* **ACTIVITY**:
Count up the lines below containing the word "obtain", and give the result with no other words.

Data entries
+ + + + + + +
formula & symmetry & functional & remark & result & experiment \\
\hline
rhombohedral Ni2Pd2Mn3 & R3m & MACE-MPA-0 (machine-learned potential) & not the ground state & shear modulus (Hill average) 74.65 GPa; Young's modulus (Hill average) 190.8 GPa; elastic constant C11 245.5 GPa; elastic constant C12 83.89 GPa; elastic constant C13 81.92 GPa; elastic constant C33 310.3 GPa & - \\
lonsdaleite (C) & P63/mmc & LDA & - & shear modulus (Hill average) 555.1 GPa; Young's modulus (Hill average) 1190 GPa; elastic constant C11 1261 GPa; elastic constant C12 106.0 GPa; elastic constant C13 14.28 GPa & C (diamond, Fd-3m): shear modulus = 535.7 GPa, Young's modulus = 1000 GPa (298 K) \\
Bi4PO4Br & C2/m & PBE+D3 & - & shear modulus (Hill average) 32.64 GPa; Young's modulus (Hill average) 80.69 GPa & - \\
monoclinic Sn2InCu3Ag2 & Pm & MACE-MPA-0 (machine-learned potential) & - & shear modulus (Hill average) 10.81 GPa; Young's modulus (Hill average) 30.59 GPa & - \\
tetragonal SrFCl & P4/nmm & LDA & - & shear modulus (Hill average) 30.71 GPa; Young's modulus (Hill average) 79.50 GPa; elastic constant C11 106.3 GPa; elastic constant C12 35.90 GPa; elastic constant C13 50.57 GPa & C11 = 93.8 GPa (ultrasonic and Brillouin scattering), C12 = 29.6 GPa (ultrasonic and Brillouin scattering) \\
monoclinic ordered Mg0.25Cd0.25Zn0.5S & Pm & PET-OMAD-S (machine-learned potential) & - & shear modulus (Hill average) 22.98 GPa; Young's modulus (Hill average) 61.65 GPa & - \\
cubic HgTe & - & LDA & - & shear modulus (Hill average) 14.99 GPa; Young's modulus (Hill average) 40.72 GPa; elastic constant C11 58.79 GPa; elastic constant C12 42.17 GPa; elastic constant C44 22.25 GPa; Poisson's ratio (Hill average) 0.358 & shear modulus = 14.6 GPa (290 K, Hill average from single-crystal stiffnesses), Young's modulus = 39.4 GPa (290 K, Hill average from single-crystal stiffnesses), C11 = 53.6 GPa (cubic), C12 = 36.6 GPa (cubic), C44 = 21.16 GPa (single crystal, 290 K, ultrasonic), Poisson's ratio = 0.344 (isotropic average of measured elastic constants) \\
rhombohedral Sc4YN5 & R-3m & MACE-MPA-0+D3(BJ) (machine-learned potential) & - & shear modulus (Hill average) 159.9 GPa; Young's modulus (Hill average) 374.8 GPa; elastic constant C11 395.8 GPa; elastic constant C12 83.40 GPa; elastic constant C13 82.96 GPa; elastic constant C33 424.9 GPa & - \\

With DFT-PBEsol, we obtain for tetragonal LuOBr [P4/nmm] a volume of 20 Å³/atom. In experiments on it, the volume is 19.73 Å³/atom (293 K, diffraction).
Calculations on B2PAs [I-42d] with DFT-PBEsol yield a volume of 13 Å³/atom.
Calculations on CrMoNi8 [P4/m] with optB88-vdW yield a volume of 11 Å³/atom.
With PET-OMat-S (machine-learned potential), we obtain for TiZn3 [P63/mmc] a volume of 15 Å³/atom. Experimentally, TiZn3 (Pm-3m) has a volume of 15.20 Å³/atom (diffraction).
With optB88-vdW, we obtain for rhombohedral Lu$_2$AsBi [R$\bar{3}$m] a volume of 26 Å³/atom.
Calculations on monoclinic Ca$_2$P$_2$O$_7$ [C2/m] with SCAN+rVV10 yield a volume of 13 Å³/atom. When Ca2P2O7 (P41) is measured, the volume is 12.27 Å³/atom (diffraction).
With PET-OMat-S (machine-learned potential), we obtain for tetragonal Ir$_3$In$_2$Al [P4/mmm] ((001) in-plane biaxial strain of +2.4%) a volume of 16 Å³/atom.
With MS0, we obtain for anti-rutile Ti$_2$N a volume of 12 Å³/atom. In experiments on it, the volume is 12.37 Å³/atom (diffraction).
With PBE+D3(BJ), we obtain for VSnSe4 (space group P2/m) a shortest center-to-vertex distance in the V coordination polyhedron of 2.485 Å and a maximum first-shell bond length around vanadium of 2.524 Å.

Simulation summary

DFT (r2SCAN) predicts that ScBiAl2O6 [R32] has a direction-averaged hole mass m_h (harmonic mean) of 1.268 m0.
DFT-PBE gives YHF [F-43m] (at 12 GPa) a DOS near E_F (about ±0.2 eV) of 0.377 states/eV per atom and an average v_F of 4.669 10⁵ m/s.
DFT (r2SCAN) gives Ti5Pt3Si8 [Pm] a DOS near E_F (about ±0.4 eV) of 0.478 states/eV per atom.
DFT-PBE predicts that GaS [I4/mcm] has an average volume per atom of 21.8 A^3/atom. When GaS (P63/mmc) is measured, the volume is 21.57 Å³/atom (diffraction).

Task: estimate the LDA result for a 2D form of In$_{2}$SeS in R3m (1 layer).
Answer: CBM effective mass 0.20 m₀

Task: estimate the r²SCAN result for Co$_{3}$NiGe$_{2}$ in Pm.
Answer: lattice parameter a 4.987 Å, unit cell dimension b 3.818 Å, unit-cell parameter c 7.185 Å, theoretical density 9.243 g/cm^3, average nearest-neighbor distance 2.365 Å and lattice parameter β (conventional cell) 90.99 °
+ + + + + + +
* **THE COMPLETED TASK**:
6